→ DESCRIPTION OF THE TASK:
Write each line out a second time, exactly as shown below.

[Stored data entries]
______________________________
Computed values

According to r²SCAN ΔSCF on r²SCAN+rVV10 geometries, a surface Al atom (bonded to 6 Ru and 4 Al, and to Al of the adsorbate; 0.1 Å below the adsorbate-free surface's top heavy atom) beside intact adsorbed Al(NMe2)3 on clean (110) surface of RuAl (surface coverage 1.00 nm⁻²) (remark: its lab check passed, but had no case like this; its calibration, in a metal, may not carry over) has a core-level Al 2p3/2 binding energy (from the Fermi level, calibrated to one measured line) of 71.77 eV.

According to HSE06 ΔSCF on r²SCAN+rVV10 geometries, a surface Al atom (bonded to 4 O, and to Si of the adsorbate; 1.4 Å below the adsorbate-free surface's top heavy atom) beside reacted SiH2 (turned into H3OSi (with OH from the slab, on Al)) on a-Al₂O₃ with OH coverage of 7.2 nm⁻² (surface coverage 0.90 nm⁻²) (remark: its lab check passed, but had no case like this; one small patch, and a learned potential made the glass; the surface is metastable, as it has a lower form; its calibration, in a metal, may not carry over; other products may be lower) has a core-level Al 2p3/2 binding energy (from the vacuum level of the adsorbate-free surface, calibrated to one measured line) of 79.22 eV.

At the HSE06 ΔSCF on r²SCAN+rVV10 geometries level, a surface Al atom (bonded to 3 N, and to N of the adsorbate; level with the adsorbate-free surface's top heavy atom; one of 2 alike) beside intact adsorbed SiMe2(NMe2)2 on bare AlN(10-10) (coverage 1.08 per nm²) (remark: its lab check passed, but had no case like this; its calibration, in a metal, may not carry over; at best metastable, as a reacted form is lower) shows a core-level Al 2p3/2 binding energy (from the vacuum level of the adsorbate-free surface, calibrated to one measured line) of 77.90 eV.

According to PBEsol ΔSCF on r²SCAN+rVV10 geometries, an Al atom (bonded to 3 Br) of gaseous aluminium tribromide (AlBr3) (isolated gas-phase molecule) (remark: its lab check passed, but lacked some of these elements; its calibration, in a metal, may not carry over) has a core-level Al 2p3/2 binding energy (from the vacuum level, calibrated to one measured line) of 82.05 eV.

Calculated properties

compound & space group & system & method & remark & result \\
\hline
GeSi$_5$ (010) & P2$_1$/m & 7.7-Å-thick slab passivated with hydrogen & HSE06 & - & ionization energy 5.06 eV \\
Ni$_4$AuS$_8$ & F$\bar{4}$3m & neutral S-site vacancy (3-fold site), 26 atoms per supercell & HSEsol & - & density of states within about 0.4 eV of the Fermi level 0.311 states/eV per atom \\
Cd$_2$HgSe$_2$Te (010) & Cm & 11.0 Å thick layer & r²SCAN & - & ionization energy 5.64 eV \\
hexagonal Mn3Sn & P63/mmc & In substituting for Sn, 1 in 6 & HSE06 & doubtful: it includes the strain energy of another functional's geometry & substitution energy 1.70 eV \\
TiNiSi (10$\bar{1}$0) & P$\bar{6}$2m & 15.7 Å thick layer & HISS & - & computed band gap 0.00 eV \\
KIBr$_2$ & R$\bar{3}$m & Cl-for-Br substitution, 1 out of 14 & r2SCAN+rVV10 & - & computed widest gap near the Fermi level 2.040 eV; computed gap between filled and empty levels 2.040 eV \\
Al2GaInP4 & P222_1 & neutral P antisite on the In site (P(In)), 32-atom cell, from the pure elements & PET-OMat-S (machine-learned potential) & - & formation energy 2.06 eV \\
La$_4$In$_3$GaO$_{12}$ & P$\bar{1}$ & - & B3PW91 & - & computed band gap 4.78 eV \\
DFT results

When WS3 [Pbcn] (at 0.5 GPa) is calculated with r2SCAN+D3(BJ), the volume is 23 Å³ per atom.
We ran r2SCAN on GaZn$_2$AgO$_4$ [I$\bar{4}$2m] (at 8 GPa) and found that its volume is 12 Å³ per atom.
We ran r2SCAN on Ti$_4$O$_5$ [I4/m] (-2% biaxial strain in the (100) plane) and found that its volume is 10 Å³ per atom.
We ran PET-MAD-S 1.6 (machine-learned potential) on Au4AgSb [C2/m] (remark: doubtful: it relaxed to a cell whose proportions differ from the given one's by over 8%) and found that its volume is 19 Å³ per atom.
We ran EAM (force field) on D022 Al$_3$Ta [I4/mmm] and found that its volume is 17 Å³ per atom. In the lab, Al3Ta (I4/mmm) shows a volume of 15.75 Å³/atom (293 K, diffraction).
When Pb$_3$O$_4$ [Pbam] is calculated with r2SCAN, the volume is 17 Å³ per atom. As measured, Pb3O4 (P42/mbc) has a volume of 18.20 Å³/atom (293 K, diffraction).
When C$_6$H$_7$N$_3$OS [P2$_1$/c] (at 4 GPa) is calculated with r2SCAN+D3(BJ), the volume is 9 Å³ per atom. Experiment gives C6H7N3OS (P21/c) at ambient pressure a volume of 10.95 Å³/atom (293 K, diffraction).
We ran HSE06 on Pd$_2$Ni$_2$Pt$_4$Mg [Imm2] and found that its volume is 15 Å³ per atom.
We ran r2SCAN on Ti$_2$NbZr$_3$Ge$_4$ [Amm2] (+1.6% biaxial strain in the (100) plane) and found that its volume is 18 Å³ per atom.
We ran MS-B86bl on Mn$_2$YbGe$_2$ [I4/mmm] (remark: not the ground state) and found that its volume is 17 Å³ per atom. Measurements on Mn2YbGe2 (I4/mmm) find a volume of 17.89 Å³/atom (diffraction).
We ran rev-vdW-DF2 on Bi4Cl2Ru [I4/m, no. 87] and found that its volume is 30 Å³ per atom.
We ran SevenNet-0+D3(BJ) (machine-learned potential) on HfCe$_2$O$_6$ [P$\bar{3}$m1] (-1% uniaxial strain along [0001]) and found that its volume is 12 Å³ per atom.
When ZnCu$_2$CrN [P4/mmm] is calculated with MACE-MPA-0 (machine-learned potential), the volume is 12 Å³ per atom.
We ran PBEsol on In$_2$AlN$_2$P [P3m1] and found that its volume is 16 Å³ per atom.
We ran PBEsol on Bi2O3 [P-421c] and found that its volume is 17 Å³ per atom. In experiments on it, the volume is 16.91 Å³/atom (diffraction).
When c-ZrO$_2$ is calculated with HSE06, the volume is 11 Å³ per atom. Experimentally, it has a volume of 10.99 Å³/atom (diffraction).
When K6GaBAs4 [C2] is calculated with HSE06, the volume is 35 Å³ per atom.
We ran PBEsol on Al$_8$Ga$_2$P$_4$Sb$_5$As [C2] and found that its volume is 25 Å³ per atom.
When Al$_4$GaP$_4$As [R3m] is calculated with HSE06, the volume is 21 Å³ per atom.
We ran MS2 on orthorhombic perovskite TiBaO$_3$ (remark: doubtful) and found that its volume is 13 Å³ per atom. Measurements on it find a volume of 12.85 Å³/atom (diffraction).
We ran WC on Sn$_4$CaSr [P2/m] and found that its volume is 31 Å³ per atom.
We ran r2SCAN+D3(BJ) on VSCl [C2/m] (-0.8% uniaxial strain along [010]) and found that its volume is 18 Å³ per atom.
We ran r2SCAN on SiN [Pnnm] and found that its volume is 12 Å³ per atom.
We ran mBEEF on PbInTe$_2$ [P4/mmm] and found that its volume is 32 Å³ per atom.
______________________________
→ ANSWER FOR THE TASK:
Computed values

According to r²SCAN ΔSCF on r²SCAN+rVV10 geometries, a surface Al atom (bonded to 6 Ru and 4 Al, and to Al of the adsorbate; 0.1 Å below the adsorbate-free surface's top heavy atom) beside intact adsorbed Al(NMe2)3 on clean (110) surface of RuAl (surface coverage 1.00 nm⁻²) (remark: its lab check passed, but had no case like this; its calibration, in a metal, may not carry over) has a core-level Al 2p3/2 binding energy (from the Fermi level, calibrated to one measured line) of 71.77 eV.

According to HSE06 ΔSCF on r²SCAN+rVV10 geometries, a surface Al atom (bonded to 4 O, and to Si of the adsorbate; 1.4 Å below the adsorbate-free surface's top heavy atom) beside reacted SiH2 (turned into H3OSi (with OH from the slab, on Al)) on a-Al₂O₃ with OH coverage of 7.2 nm⁻² (surface coverage 0.90 nm⁻²) (remark: its lab check passed, but had no case like this; one small patch, and a learned potential made the glass; the surface is metastable, as it has a lower form; its calibration, in a metal, may not carry over; other products may be lower) has a core-level Al 2p3/2 binding energy (from the vacuum level of the adsorbate-free surface, calibrated to one measured line) of 79.22 eV.

At the HSE06 ΔSCF on r²SCAN+rVV10 geometries level, a surface Al atom (bonded to 3 N, and to N of the adsorbate; level with the adsorbate-free surface's top heavy atom; one of 2 alike) beside intact adsorbed SiMe2(NMe2)2 on bare AlN(10-10) (coverage 1.08 per nm²) (remark: its lab check passed, but had no case like this; its calibration, in a metal, may not carry over; at best metastable, as a reacted form is lower) shows a core-level Al 2p3/2 binding energy (from the vacuum level of the adsorbate-free surface, calibrated to one measured line) of 77.90 eV.

According to PBEsol ΔSCF on r²SCAN+rVV10 geometries, an Al atom (bonded to 3 Br) of gaseous aluminium tribromide (AlBr3) (isolated gas-phase molecule) (remark: its lab check passed, but lacked some of these elements; its calibration, in a metal, may not carry over) has a core-level Al 2p3/2 binding energy (from the vacuum level, calibrated to one measured line) of 82.05 eV.

Calculated properties

compound & space group & system & method & remark & result \\
\hline
GeSi$_5$ (010) & P2$_1$/m & 7.7-Å-thick slab passivated with hydrogen & HSE06 & - & ionization energy 5.06 eV \\
Ni$_4$AuS$_8$ & F$\bar{4}$3m & neutral S-site vacancy (3-fold site), 26 atoms per supercell & HSEsol & - & density of states within about 0.4 eV of the Fermi level 0.311 states/eV per atom \\
Cd$_2$HgSe$_2$Te (010) & Cm & 11.0 Å thick layer & r²SCAN & - & ionization energy 5.64 eV \\
hexagonal Mn3Sn & P63/mmc & In substituting for Sn, 1 in 6 & HSE06 & doubtful: it includes the strain energy of another functional's geometry & substitution energy 1.70 eV \\
TiNiSi (10$\bar{1}$0) & P$\bar{6}$2m & 15.7 Å thick layer & HISS & - & computed band gap 0.00 eV \\
KIBr$_2$ & R$\bar{3}$m & Cl-for-Br substitution, 1 out of 14 & r2SCAN+rVV10 & - & computed widest gap near the Fermi level 2.040 eV; computed gap between filled and empty levels 2.040 eV \\
Al2GaInP4 & P222_1 & neutral P antisite on the In site (P(In)), 32-atom cell, from the pure elements & PET-OMat-S (machine-learned potential) & - & formation energy 2.06 eV \\
La$_4$In$_3$GaO$_{12}$ & P$\bar{1}$ & - & B3PW91 & - & computed band gap 4.78 eV \\
DFT results

When WS3 [Pbcn] (at 0.5 GPa) is calculated with r2SCAN+D3(BJ), the volume is 23 Å³ per atom.
We ran r2SCAN on GaZn$_2$AgO$_4$ [I$\bar{4}$2m] (at 8 GPa) and found that its volume is 12 Å³ per atom.
We ran r2SCAN on Ti$_4$O$_5$ [I4/m] (-2% biaxial strain in the (100) plane) and found that its volume is 10 Å³ per atom.
We ran PET-MAD-S 1.6 (machine-learned potential) on Au4AgSb [C2/m] (remark: doubtful: it relaxed to a cell whose proportions differ from the given one's by over 8%) and found that its volume is 19 Å³ per atom.
We ran EAM (force field) on D022 Al$_3$Ta [I4/mmm] and found that its volume is 17 Å³ per atom. In the lab, Al3Ta (I4/mmm) shows a volume of 15.75 Å³/atom (293 K, diffraction).
When Pb$_3$O$_4$ [Pbam] is calculated with r2SCAN, the volume is 17 Å³ per atom. As measured, Pb3O4 (P42/mbc) has a volume of 18.20 Å³/atom (293 K, diffraction).
When C$_6$H$_7$N$_3$OS [P2$_1$/c] (at 4 GPa) is calculated with r2SCAN+D3(BJ), the volume is 9 Å³ per atom. Experiment gives C6H7N3OS (P21/c) at ambient pressure a volume of 10.95 Å³/atom (293 K, diffraction).
We ran HSE06 on Pd$_2$Ni$_2$Pt$_4$Mg [Imm2] and found that its volume is 15 Å³ per atom.
We ran r2SCAN on Ti$_2$NbZr$_3$Ge$_4$ [Amm2] (+1.6% biaxial strain in the (100) plane) and found that its volume is 18 Å³ per atom.
We ran MS-B86bl on Mn$_2$YbGe$_2$ [I4/mmm] (remark: not the ground state) and found that its volume is 17 Å³ per atom. Measurements on Mn2YbGe2 (I4/mmm) find a volume of 17.89 Å³/atom (diffraction).
We ran rev-vdW-DF2 on Bi4Cl2Ru [I4/m, no. 87] and found that its volume is 30 Å³ per atom.
We ran SevenNet-0+D3(BJ) (machine-learned potential) on HfCe$_2$O$_6$ [P$\bar{3}$m1] (-1% uniaxial strain along [0001]) and found that its volume is 12 Å³ per atom.
When ZnCu$_2$CrN [P4/mmm] is calculated with MACE-MPA-0 (machine-learned potential), the volume is 12 Å³ per atom.
We ran PBEsol on In$_2$AlN$_2$P [P3m1] and found that its volume is 16 Å³ per atom.
We ran PBEsol on Bi2O3 [P-421c] and found that its volume is 17 Å³ per atom. In experiments on it, the volume is 16.91 Å³/atom (diffraction).
When c-ZrO$_2$ is calculated with HSE06, the volume is 11 Å³ per atom. Experimentally, it has a volume of 10.99 Å³/atom (diffraction).
When K6GaBAs4 [C2] is calculated with HSE06, the volume is 35 Å³ per atom.
We ran PBEsol on Al$_8$Ga$_2$P$_4$Sb$_5$As [C2] and found that its volume is 25 Å³ per atom.
When Al$_4$GaP$_4$As [R3m] is calculated with HSE06, the volume is 21 Å³ per atom.
We ran MS2 on orthorhombic perovskite TiBaO$_3$ (remark: doubtful) and found that its volume is 13 Å³ per atom. Measurements on it find a volume of 12.85 Å³/atom (diffraction).
We ran WC on Sn$_4$CaSr [P2/m] and found that its volume is 31 Å³ per atom.
We ran r2SCAN+D3(BJ) on VSCl [C2/m] (-0.8% uniaxial strain along [010]) and found that its volume is 18 Å³ per atom.
We ran r2SCAN on SiN [Pnnm] and found that its volume is 12 Å³ per atom.
We ran mBEEF on PbInTe$_2$ [P4/mmm] and found that its volume is 32 Å³ per atom.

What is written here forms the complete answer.